And then a funny thing began to happen. I got to know these people in California (and one in Philadelphia). Through our unfocused updates about meals and bedtime and clock-watching at work, we who had never met in person were nevertheless able to develop a picture of each other. And then another funny new thing happened. I got to know more people in California because they were friends with the first bunch of people.

This was back before the term “tweet” had been coined or @ mentions had been coded. This was when you saw all the updates posted by all of your friends, regardless of whether they were directed @ you or not. This was when Twitter was like a cocktail party where you could drift in and out of conversations with people you did and didn’t know all around the room and, like after any good mixer, you’d come away with a few new people who you wanted to hang out with. 

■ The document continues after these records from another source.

| Crystal | Space group | Case | Functional | Electron affinity [eV] | expt. |
|---|---|---|---|---|---|
| InAlPAs | Cc, #9 | (010) surface, 8.2 Å film | HSE06@PBE | 3.75 | - |
| WMoS2Se2 | Cm | sheet, 3 layers | r2SCAN meta-GGA | 4.12 | - |
| LiI | Fm-3m | (110) surface, 12.8 Å film | PBEsol+D3 | 1.72 | LiI (Fm-3m): electron affinity 1.4 eV |
| zinc-blende BP | - | (110) surface, 16.0 Å film | PBEsol+D3 | 5.21 | - |
| Si | - | (111) surface, 12.6 Å film, hydrogen-capped | DFT (PBEsol) | 3.88 | - |
| NiS | P4_2/mmc, #131 | (101) surface, 8.5 Å film | HSE06 hybrid DFT | 4.68 | - |
| CsYHgSe3 | Cmcm, #63 | (110) surface, 8.1 Å film | HSE06@PBE | 2.70 | - |
| SiGe | P-3m1, #164 | (11-20) surface, 9.9 Å film, hydrogen-capped | DFT (PBE) | 3.47 | - |
| ZrSnS4 | P2/m, #10 | atomically thin sheet, 2 layers | rev-vdW-DF2 | 6.55 | - |
| Zn5S3Se2 | C2, #5 | (100) surface, 17.3 Å film | DFT-LDA | 4.50 | - |
| AlBN2 | - | sheet | HSE06 hybrid DFT | 1.65 | - |
| MoSeS | C2/m, #12 | atomically thin sheet, 2 layers | PBE+D3(BJ) | 4.10 | - |
| rock-salt LiBr | - | (001) surface, 8.3 Å film | HSE06@PBE | 1.46 | - |
| orthorhombic BaCl2 | Pnma | (001) surface, 4.7 Å film | LAK | 1.93 | - |
| Bi2Te3 | R-3m, #166 | atomically thin sheet, 1 layer | HSE06 hybrid DFT | 4.23 | Bi2Te3 (R-3m): electron affinity 5.2 eV |
| rutile HfO2 | - | (100) surface, 7.3 Å film | DFT (PBE) | 3.80 | HfO2 (phase not stated): electron affinity 2.7 eV |
| CdBiO2Cl | - | atomically thin sheet | DFT (PBEsol) | 3.65 | - |
| h-BN-type MgO | - | (11-20) surface, 7.0 Å film | DFT-LDA | 2.41 | MgO (Fm-3m): electron affinity 1 eV |
| Al3GaP4 | Cm, #8 | (010) surface, 7.7 Å film | DFT (PBE) | 3.92 | - |
| AlN | - | film with its surfaces parallel to the (001) planes, about 8 Å thick | HSE06@PBE | 1.22 | - |
| InAlN2 | Pna2_1, #33 | (100) surface, 8.6 Å film | DFT (PBE) | 4.30 | - |
| Ga2AlPAs2 | P3m1, #156 | (11-20) surface, 4.0 Å film | PBE0@PBE | 3.03 | - |
| InCu3O2 | R-3m, #166 | (0001) surface, 13.1 Å film | PBE+D3(BJ) | 3.95 | - |
| ScIn3Te4 | - | (100) film, about 8 Å thick, with S for the outermost Te | HSE06 hybrid DFT | 4.61 | - |
| Sr2PdO3 | Immm, #71 | (001) surface, 12.7 Å film | HSE06@PBE | 2.07 | - |
| theta-Al2O3 | - | (001) surface, 22.0 Å film | BLYP | 3.48 | Al2O3 (phase not stated): electron affinity 1.92 eV |
| monoclinic ZnWO4 | - | (001) surface, 10.0 Å film | HSE06@PBE | 3.95 | - |
| α-GeTe | - | (11-20) surface, 4.2 Å film | DFT (PBEsol) | 4.08 | GeTe (R3m): electron affinity 4.2 eV (2e+20 carriers per cm³, from Al-Al2O3-GeTe junction, tunnelling) |
| Hg5Se2Te3 | Imm2, #44 | (100) surface, 4.6 Å film | revPBE+D3 | 3.43 | - |
| SnC | P63mc | (10-10) surface, 9.2 Å film, hydrogen-capped | vdW-DF-C09 | 2.54 | - |
| Al3PAs2 | Imm2, #44 | (010) surface, 12.0 Å film | DFT (PBE) | 4.32 | - |
| NaBiS2 | R-3m, #166 | (11-20) surface, 4.0 Å film | HSE06 hybrid DFT | 2.29 | - |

Twitter was this way for a two or three years (I’m not researching exactly how long), which gave me the time to make two tiers of new friends. Then the powers that be decided that your side of the room didn’t need to know what the other side was talking about, even if you were with someone who knew people on both sides.

Facebook. I held out on joining Facebook for a long time. Five years ago, it seemed redundant to belong to two social networks, and at that time anyway, almost all of my online friends still focused their attention on Twitter (and if I think about it, most of those original people still do, even though there is a lot of pushing of identical updates from one service to the other).

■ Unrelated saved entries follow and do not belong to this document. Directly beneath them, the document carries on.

formula	space group	system	method	remark	result
Cu8Ti3	C2/m	-	LDA	-	electronic density of states near the Fermi level (within about 0.4 eV) 0.758 states/eV per atom; largest local magnetic moment (spin contribution) 0.000 μ_B
Fe3PtNi12	P4/mmm	-	vdW-DF-cx	-	electronic density of states near the Fermi level (within about 0.4 eV) 1.028 states/eV per atom; spin polarization ratio near the Fermi energy -51.54 %; largest local magnetic moment (spin contribution) 2.906 μ_B
La3Rh4Si4	Immm	-	r2SCAN	-	electronic density of states near the Fermi level (within about 0.4 eV) 0.536 states/eV per atom
Mo3ReSe4Te4	Pm	-	r2SCAN+rVV10	-	electronic density of states near the Fermi level (within about 0.4 eV) 0.268 states/eV per atom
Sc2TiN3	Cmmm	-	PBEsol	-	electronic density of states near the Fermi level (within about 0.4 eV) 0.212 states/eV per atom; G_VRH 185.1 GPa; E_VRH 441.4 GPa; max. Γ phonon freq. (computed cell) 600.0 cm⁻¹; Poisson's ratio from the Hill-averaged bulk and shear moduli 0.193; polycrystalline longitudinal sound velocity 10.09 km/s
Nb6V5Ni	Immm	-	LDA	-	electronic density of states near the Fermi level (within about 0.4 eV) 1.280 states/eV per atom
CeNiAlSi3	Cmcm	-	LDA	-	electronic density of states near the Fermi level (within about 0.4 eV) 0.886 states/eV per atom
C10H8Br2F2Sb2Ni	P-1	on the lattice of C10H8Br2F2Sb2Pt	LDA	-	electronic density of states near the Fermi level (within about 0.4 eV) 0.216 states/eV per atom; largest local magnetic moment (spin contribution) 0.002 μ_B
NiCu10Al3	P3m1	at 16 GPa	vdW-DF3-opt1	doubtful	electronic density of states near the Fermi level (within about 0.4 eV) 0.377 states/eV per atom
ScCu7O12	Im-3	+3% biaxial strain in the (110) plane	optPBE-vdW	-	electronic density of states near the Fermi level (within about 0.4 eV) 0.450 states/eV per atom
CoNi3Ge2	P3m1	-	PBEsol	-	electronic density of states near the Fermi level (within about 0.4 eV) 0.688 states/eV per atom
Fe5BGe2	I4/mcm	-	PBEsol	-	electronic density of states near the Fermi level (within about 0.4 eV) 0.915 states/eV per atom; spin polarization ratio near the Fermi energy -53.71 %; G_VRH 83.18 GPa; E_VRH 216.3 GPa; elastic stiffness coefficient c11 331.9 GPa; elastic stiffness coefficient c12 156.8 GPa
Fe3PdNi12	P4/mmm	+4.5% shear strain between [001] and [110]	r2SCAN	-	electronic density of states near the Fermi level (within about 0.4 eV) 0.735 states/eV per atom; spin polarization ratio near the Fermi energy -61.78 %; largest local magnetic moment (spin contribution) 3.134 μ_B
Fe3CoPtNi7	Pmmm	-	HSE12s	doubtful: the cell isn't fully relaxed	electronic density of states near the Fermi level (within about 0.4 eV) 0.308 states/eV per atom; spin polarization ratio near the Fermi energy -30.57 %; largest local magnetic moment (spin contribution) 3.593 μ_B
Hf8Ru3Ni	P4/mmm	-	BLYP	-	electronic density of states near the Fermi level (within about 0.4 eV) 0.928 states/eV per atom
V2RuPt	Cmmm	-	OFR2	-	electronic density of states near the Fermi level (within about 0.4 eV) 0.805 states/eV per atom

Compound  Space group  Theory  Energy above hull [meV/atom]  Cohesive energy [eV/atom]  Density [g/cm³]
RbK2LaF6  R3  DFT-r2SCAN  63  4.68  3.21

| Compound | Space group | Case | Functional | Result |
|---|---|---|---|---|
| InGa4Al3Sb8 | R3m | - | r2SCANh+SOC | computed minimum direct energy gap 0.605 eV |
| Sn3Ge3N8 | R-3m | - | TASK | computed minimum direct energy gap 1.918 eV |
| mercury indium gallium telluride (HgInGaTe4) | I-4 | - | DFT-LDA | computed minimum direct energy gap 0.547 eV |
| YGe2NbO8 | I-4 | on the lattice of ScGe2NbO8 | HSE | computed minimum direct energy gap 4.782 eV |
| Ag2CuSbSe4 | I-4 | - | HSE | computed minimum direct energy gap 0.544 eV; directionally averaged hole effective mass (harmonic mean) 0.191 m0 |
| K2AuF | R-3m | - | GGA-PBEsol | computed minimum direct energy gap 2.137 eV |
| lithium cadmium gallium telluride (LiCd2GaTe4) | I-42m | at 3 GPa | HSE | computed minimum direct energy gap 2.341 eV |
| ZrTeS4 | P2/m | +5.4% shear, axes [100] and [010] | SOGGA11-X | computed minimum direct energy gap 3.075 eV |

I gave in in June 2008 (based on my registration email), but it wasn’t until almost a year later that I began using it with gusto (three and a half years ago, as of this post). And I can tell you exactly why I started. At the time, posting photos to Twitter wasn’t as easy as it is now. I found Facebook to be a convenient one-stop shop for posting status updates, photos, and links to important pages I thought you should visit. There wasn’t yet the raft of third-party services that make such things a breeze nowadays. And Facebook held the allure of allowing more than 140 characters (though I admit to feeling a great deal of satisfaction in adhering artfully to the 140-character rule, and I hope Twitter never changes it).

It didn’t take long before I thought of Facebook as my primary outlet. Almost all of my Twitter friends were also on Facebook so I didn’t feel like anybody was missing out on any of my Very Important Posts (in the beginning I was a purist in that I made a conscious effort to not post the same content to both services. Now, not so much so, though, unlike a lot of people, when I post the same content in both places, I manually do the posting rather than have some script or app push it to both places. So I’m still a purist in that small way. But I digress). I also imagine that, indirectly, I have my iPhone to thank as well, with its always present camera and on-board apps for ease of posting. I got in the habit of using Facebook for photos and thus has it remained.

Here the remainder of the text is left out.